• Assigned task
List every labeled header field in the email about fair use, giving the label and the full entry that follows it.

*** Opening Extract provided ***

Response to Sara Hindmarch

Subject: Response to Sara Hindmarch
From: "Harper, Georgia" <GHARPER@xxxxxxxxxxxx>
Date: Fri, 10 Feb 2006 14:27:33 -0600
Sara:



There are cases on the issue of what constitutes incidental use (which
is a fair use), and you can be pointed to them, but the real issue is
going to be risk tolerance. See the discussion of this very type of
circumstance in Lessig's Free Culture, Chapter 7, pp. 95 - 99 (available
online under a Creative Commons license, for free --
http://www.free-culture.cc/freeculture.pdf).



Before you commit to getting permission for 2, or at most 5 seconds of a
work of art on display in a public museum as a camera pans the gallery
space, please read the recently completed Documentary Filmmakers' Best
Practices in Fair Use at
http://www.centerforsocialmedia.org/rock/backgrounddocs/bestpractices.pd

f.



The subject matter (documentary films) isn't precisely your subject
matter, but the concepts are broadly applicable to creative uses of
other's materials. The culture of narrowly defining fair use (including
narrowly defining each of its 4 factors), of getting permission for
every single use no matter how incidental, no matter how small, no
matter how insignificant, in both nonprofit and commercial filmmaking,
is not without its societal cost (above and beyond the cost to the
person seeking permission). Please have a look and then think about it.

Risk tolerance has a role to play in creative endeavors - even if they
directly or indirectly raise revenues.

*** Closing Extract provided ***
*** Opening Dataset records ***

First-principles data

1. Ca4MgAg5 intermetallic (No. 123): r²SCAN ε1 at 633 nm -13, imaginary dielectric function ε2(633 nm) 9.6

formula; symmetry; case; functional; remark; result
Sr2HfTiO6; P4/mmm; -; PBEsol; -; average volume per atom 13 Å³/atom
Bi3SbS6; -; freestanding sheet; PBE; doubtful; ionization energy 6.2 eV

*** Closing Dataset records ***
*** Opening Dataset records ***

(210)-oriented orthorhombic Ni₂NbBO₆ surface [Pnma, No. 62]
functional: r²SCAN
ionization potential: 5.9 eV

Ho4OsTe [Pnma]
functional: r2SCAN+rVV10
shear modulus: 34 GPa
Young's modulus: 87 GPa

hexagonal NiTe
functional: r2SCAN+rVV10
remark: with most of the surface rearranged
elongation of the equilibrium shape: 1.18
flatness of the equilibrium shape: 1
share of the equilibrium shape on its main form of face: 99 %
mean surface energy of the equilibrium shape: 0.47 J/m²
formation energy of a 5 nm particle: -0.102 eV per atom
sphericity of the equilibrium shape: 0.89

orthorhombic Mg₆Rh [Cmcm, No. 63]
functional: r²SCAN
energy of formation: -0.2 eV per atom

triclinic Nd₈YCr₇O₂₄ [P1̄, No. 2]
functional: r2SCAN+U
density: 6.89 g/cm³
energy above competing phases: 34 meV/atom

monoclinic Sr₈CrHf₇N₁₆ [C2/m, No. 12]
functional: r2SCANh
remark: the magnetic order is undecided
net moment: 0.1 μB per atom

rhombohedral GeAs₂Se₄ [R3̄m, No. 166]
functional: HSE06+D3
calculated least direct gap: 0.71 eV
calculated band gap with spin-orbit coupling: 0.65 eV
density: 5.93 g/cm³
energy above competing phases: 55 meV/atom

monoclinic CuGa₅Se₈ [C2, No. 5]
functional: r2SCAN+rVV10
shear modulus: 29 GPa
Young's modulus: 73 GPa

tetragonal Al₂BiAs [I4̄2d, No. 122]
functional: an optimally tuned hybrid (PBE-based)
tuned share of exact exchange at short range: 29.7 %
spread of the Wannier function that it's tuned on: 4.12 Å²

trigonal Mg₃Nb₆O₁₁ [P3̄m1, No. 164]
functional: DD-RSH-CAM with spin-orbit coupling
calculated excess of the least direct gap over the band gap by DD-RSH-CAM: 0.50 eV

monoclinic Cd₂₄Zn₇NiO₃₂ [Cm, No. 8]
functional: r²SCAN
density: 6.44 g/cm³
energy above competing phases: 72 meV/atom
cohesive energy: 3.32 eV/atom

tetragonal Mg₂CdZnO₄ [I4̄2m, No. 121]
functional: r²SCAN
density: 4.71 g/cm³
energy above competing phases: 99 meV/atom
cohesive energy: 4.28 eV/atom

*** Closing Dataset records ***

• Finished exercise
- Subject: Response to Sara Hindmarch
- From: "Harper, Georgia" <GHARPER@xxxxxxxxxxxx>
- Date: Fri, 10 Feb 2006 14:27:33 -0600